## Task prompt
In the dating advice article below, how many one-word nouns does the writer plan to go over?

··· Supplied text

This Is Why You Aren’t Getting Dates


Here is some dating advice for any gender, coming from a conventionally unattractive dude.


I really have no business giving out relationship advice when my relationships have been trainwrecks, but maybe my raw, failed perspective will shed some light on your struggles. Chances are we’ve struggled in similar ways.

My credentials:

I have gone on hundreds of dates over the years with dozens of women. I’m in my thirties. I’m not overly attractive, rich, or mentally stable. I’ve had both long-term and short-term success, serious and casual. This should give hope to all of you.

Let’s go over five one-word nouns to describe the crux of your struggles. Chances are something is flawed in one or several of these attributes for you.

Noun #1:


You are severely mentally unstable to the point where you are flaking constantly.

You think you’re unworthy.

You’re frustrated after ten years of dating struggles.

You’re anxious and depressed.

You’re feeling low-energy.

You’re overthinking everything and paralyzed by anything.

Scheduling plans is HARD; screw it, I’m staying in!

You just don’t want to get ready!

All of these thoughts and feelings, so emotional, running through your head. No wonder you can’t land a date. Even if you did manage to schedule something, your emotions would self-sabotage you for eternity, flaking one date after another.

You can’t get emotional with dating, at least not in the beginning. Get out of your head and approach your dates with a positive mindset.

Think of it this way:

I’m going out tonight. No matter what happens, I’m out to have fun. If the other guy or gal flakes, I’m still going to have fun tonight.

······
··· Provided data

Calculated properties

According to r2SCAN, LaBi2O4Se (No. 123) has an elastic constant C11 of 143 GPa, an elastic constant C12 of 74.0 GPa, an elastic constant C13 of 20.1 GPa, an elastic constant C33 of 71.2 GPa, an elastic constant C44 of 11.7 GPa and an elastic constant C66 of 64.3 GPa. At the r2SCAN level, the Sc-Mg-Ag compound ScMg6Ag (No. 187) shows a resistivity–mean free path product along the worst axis of 21.5 ×10⁻¹⁶ Ω m². At the r²SCAN+rVV10 level, cupric hypophosphite (No. 14) shows a first-neighbor distance r(H–P) of 1.41 angstrom, a first-neighbor distance r(P–O) of 1.52 angstrom and a first-neighbor distance r(Cu–O) of 1.94 angstrom. According to r²SCAN+rVV10, K7O2Cl3 (I4/mmm) has a heat of formation of -1.7 eV/atom. According to r2SCAN, the strontium ruthenium niobium oxide Sr2RuNbO6 (No. 87) has an interband ε2 at 0.5 eV of 0.54, an interband ε2 at 0.75 eV of 0.14, an interband ε2 at 1 eV of 0.05, an interband ε2 at 1.25 eV of 0.02, an interband ε2 at 1.5 eV of 0.01 and an interband ε2 at 2 eV of 2.0. According to r2SCAN, the strontium cobalt phosphide SrCo5P3 (No. 63) has a first-neighbor distance r(Co–P) of 2.15 angstrom and a first-neighbor distance r(Sr–P) of 3.06 angstrom. At the r²SCAN+U+rVV10 level, TlVI4 (P-1) shows a mean Bader charge on thallium atoms of 0.59 e, a mean Bader charge on vanadium atoms of 1.41 e and a mean Bader charge on iodine atoms of -0.50 e. According to r²SCAN+rVV10, AgPb2BrCl4 (No. 12) has a first-neighbor distance r(Ag–Cl) of 2.75 angstrom, a first-neighbor distance r(Pb–Cl) of 2.87 angstrom and a first-neighbor distance r(Pb–Br) of 3.13 angstrom.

······

## Answer for this exercise
Five.